The problem with bigotry and racism in all its forms is we rarely let the party in question speak for themselves. We make generalizations because we refuse to make human connections. So, here’s my advice. Before you make a comment about Islam or black people or Hispanic people or First Nations people or the LGBT community, take a few days or weeks or months, as long as it takes, to see the world through their eyes. Sure, we aren’t all the anomalies, the ones who pick up the guns or the bombs and kill. But when we use that defence, we risk forgetting that not too long ago, it was our white ancestors who held public lynchings and denied black people the right to vote and placed Japanese immigrants in concentration camps and kicked First Nations people off their land. So, even the ‘harmless’, throwaway comments that have been spoken in our families for generations are part of the problem. 

And, the most important word of advice I can give you? If you can’t take the time to learn human empathy and slowly work on your own ignorance, then just stop. Stop talking. Stop rolling your eyes. Stop making comments under your breath. Stop posting ignorant comments on your social media or your friends’ social media. Because people can see and hear you. Often those people are the young ones, the true innocents, who have yet to see the world through the lens of privilege that you do. You are responsible for the way that you influence the innocents. Jesus was pretty clear on that front with his millstones and such. 

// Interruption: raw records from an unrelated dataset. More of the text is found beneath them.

Calculated properties

DFT (PBEsol) gives GaSc₅Y₂N₈ (space group P4/mmm) (biaxially strained by +1% in the (001) plane) a length of lattice vector a of 4.634 angstrom, a cell parameter along the c axis of 8.944 angstrom, a calculated density of 5.052 g cm⁻³, an average distance from each atom to its closest neighbor of 2.202 angstrom, a shortest bond length from Sc to its first coordination sphere of 2.173 angstrom and a first-shell Sc bond distance (max.) of 2.319 angstrom.
DFT (PBEsol) gives LaYAl2O6 (space group I-42m) (-1% uniaxial strain along [001]) a length of lattice vector a of 5.274 angstrom, a cell parameter along the c axis of 7.463 angstrom, a calculated density of 6.044 g cm⁻³, an average distance from each atom to its closest neighbor of 1.986 angstrom, a shortest bond length from O to its first coordination sphere of 1.866 angstrom and a first-shell O bond distance (max.) of 1.903 angstrom.
PBE+D3(BJ) predicts that MgSn3O4 (space group P4mm) has a CBM effective mass of 0.43 mₑ.
PBEsol0 gives ordered NaCl₀.₈Br₀.₂ (space group I4/mmm) (fixed Ag₅Cl₄Br cell) a calculated minimum direct energy gap of 7.011 eV.
PET-OMat-S (machine-learned potential) gives ZnNaO₄ (space group P2/m) (uniaxial strain ∥ [010]: -0.75%) an atomic volume of 11.3 Å3/atom.
DFT (r2SCAN) gives FeLiSrO₃ (space group P2/m) a largest single-site spin moment (m_max) of 2.692 μ_B.
DFT (PBE) gives Ni₃NaGeSi (space group Imm2) an atomic volume of 14.3 Å3/atom.
DFT (PBE) predicts that GeSi₅ (space group P3m1) (biaxially strained by +2% in the (0001) plane) has a length of lattice vector a of 3.964 angstrom, a cell parameter along the c axis of 19.17 angstrom, a calculated density of 2.713 g cm⁻³, an average distance from each atom to its closest neighbor of 2.403 angstrom, a shortest bond length from Ge to its first coordination sphere of 2.431 angstrom and a first-shell Ge bond distance (max.) of 2.450 angstrom.
DFT (PBE) predicts that Fe₁₀HoSi₂ (space group Immm) has an atomic volume of 12.6 Å3/atom.
DFT (r2SCAN) predicts that ordered TiSi₀.₇₅Ge₀.₂₅ (space group P2/m) (biaxially strained by -1.2% in the (001) plane) has an average DOS within approximately ±0.2 eV of the Fermi level of 0.495 states/eV per atom.
DFT-LDA gives NiIr₂Pd₃Si₃ (space group Pm) an average DOS within approximately ±0.2 eV of the Fermi level of 0.503 states/eV per atom.
DFT (PBEsol) gives NbTiCrN₃ (space group P3̄m1) a net magnetic moment μ of 0.35 Bohr magnetons per atom.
PBE run on Al₂Ga₃As₄Sb in Cm, Si dopant on an As site (Si_As) (site 2 of 4), 1 in 12 (remark: doubtful: it includes the strain energy of another functional's geometry) finished: substitutional energy = 1.33 eV
PBE run on lithium niobium sulfide LiNbS₃ in R3c, (112̄0) surface plane, 9.5 Å film finished: electron affinity χ = 5.18 eV
MACE-MPA-0 (machine-learned potential) run on intermetallic PdAuSn₈ in C222 finished: mean atomic volume = 25.4 Å³/atom
PBEsol run on Ti₃SeS₂ in Cm, Zr dopant on a Ti site (Zr_Ti) (next to 3 S and 3 Se), 1 in 18 finished: substitutional energy = 0.00 eV
PBE run on barium magnesium silicide BaMg₄Si₃ in P4/mmm, neutral Mg self-interstitial (Mgᵢ), 32-atom cell finished: maximum host-atom displacement = 0.119 Å
LDA run on strontium disilicide(110) in I4₁/amd, 6.1 Å film finished: density of electronic states g(E) within roughly 0.2 eV on either side of the Fermi level = 0.371 states/eV per atom
PBE run on tetragonal tungstic oxide(100) in P4/ncc, 7.9 Å film (remark: doubtful: it includes the strain energy of another functional's geometry) finished: surface energy = 0.84 J m-2
PBEsol run on MgTiO3 in C2/m, (001) surface, 12.7 Å film finished: calculated VBM–CBM gap = 2.91 eV; vs measured: bulk MgTiO3 (R-3): band gap = 3.7 eV (298 K)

Calculated properties

[PBEsol] SnSiO₄ (space group P-42₁m, tetragonal): length of lattice vector a = 4.473 angstrom, lattice parameter c = 5.941 angstrom, density = 5.889 g cm⁻³, average nearest-neighbour interatomic distance = 1.835 angstrom, min. internuclear distance = 1.796 angstrom
[PBEsol] Sn₂S₃Se (space group Ima2, orthorhombic), point defect P_Se, 1 in 4: length of lattice vector a = 7.432 angstrom, unit-cell parameter b = 10.53 angstrom, lattice parameter c = 7.270 angstrom, average bond length at the dopant site (3 nearest neighbors) = 2.604 angstrom, relative change in mean atomic volume = -1.054 %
Zr4P2Se3S (space group Pm), -2.25% uniaxial strain along [100] by HSE06+D3(BJ) => calculated band gap 0.00 eV
Ir2BaAs2 (space group I4/mmm) by r2SCAN meta-GGA => lattice parameter a 4.068 Å, c-axis length 12.99 Å, mass density 10.38 g/cc, nearest-neighbor distance averaged over all atoms 2.653 Å; vs measured: a = 4.052, c = 12.787 Å (polycrystal, 295 K, powder X-ray diffraction)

At the optB88-vdW level, gamma′-Ni₃Al [Pm-3m, #221] shows a spin moment of Ni of 0.26 μB. In experiments on it, the ordered moment is 0.075 μB (cubic Cu3Au type (L1_2), for Ni, magnetisation). At the RPBE level, alpha-NiS [P63/mmc] shows a spin moment of Ni of 0.68 μB. Experimentally, it has an ordered moment of 1.5 μB (for Ni, just below the first-order magnetic transition).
Crystal  Case  Theory  Remark  Orders of magnitude in uptake-rate ratio, TiN(100) over HfO2, at 250 °C
pristine TiN(100) against an amorphous HfO2 surface carrying 6.7 OH groups per nm²  initial uptake of MoO2Cl2 after the inhibitor (dimethylamino)trimethylsilane (100 Pa; a full layer wherever it stays), precursor at 10 Pa  transition-state theory on optB88-vdW//r²SCAN+rVV10 (no better than guessing on published processes)  r2SCAN+rVV10 missed its lab check on sticking probabilities; first steps on ideal surfaces, not a film's selectivity; one patch of a glass that a learned potential made; this approach missed its lab check on selectivity  2.3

Simulation summary

formula; space group; case; theory; remark; result; expt.
orthorhombic CdZn₄SSe₄; Imm2; -; PBEsol; -; energy of formation -0.66 eV per atom; -
Fe2Co2PtNi; P4/mmm; -; PBEsol; -; bulk modulus 225 GPa; -
tetragonal Rh₂ZnSi; P4/mmm; -; AM05; -; volume 12.8 Å³ per atom; -
hexagonal thallium cobalt trichloride; P6₃/mmc; -; PBEsol+SOC; -; net moment 0.60 μB per atom; -
tetragonal VIr; -; -; PBEsol; -; lowest optical phonon at the zone centre (negative if imaginary) 179.8 cm⁻¹; -
CaAuSb; P63mc; -; PET-OMAD-S (machine-learned potential); -; volume 23.7 Å³ per atom; CaAuSb (P63/mmc): volume 23.85 Å³/atom (diffraction)
Fe2GaGe; Fm-3m; -; PET-OMat-S (machine-learned potential); -; bulk modulus 175 GPa; -
tetragonal MgZnTe₂; P4̄m2; (001)-plane biaxial strain: -2.25%; r²SCAN+D4; -; "energy relative to the unstrained cell 5.382 meV/atom; mean in-plane stress, positive in tension -1.281 GPa"; -
cubic copper; Fm3̄m; shear strain of +3.6% between the [001] and [110] directions; rSCAN; -; "density of states within about 0.2 eV of the Fermi level 0.283 states/eV per atom; mean Fermi velocity 11.54 10⁵ m/s; energy relative to the unstrained cell 4.026 meV/atom; shear stress 3.212 GPa"; -
Mg2CdZn3Se6; P3m1; -; MACE-MPA-0+D3(BJ) (machine-learned potential); -; "shear modulus (Hill average) 17.94 GPa; Young's modulus (Hill average) 48.53 GPa; elastic constant C11 80.90 GPa; elastic constant C12 44.98 GPa; elastic constant C13 35.65 GPa; elastic constant C33 98.01 GPa"; -
Pb2Mn2S3Te; Pm; -; LDA; "not the ground state; doubtful"; mean electron mass 3.21 electron masses; -
tetragonal AgIr₂Cu; P4/mmm; at the lattice parameters of RuIr₂Cu; PBEsol; -; "resistivity times mean free path, ρλ (in the basal plane) 4.337 10⁻¹⁶ Ω m²; resistivity times mean free path, ρλ (along c) 6.070 10⁻¹⁶ Ω m²"; -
First-principles data

HSE06-D3(BJ) on r2SCAN+rVV10 geometries gives one H2 molecule on free-standing pristine monolayer h-BN (at the equilibrium physisorption geometry) a calculated HOMO–LUMO gap at the Γ point in a periodic sheet of 72 atoms of 5.67 eV.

Bigotry and racism are founded on bullshit. There is no way that you can condense the complexity of the human experience into a sweeping indictment of a people group. So, stop allowing bullshit to destroy the soul of your country, your culture and your communities. Just stop. 

So, listen well and speak truth. Peace and healing are empty words until we are ready to “beat our swords into plowshares and our spears into pruning hooks” and engage in the hard, ongoing work of confession and reconciliation. 

And for those of you who follow Jesus, treat your brothers and sisters, your friends and your enemies with the dignity that he demands. Love is the primary commandment, not your moral or political or social opinions.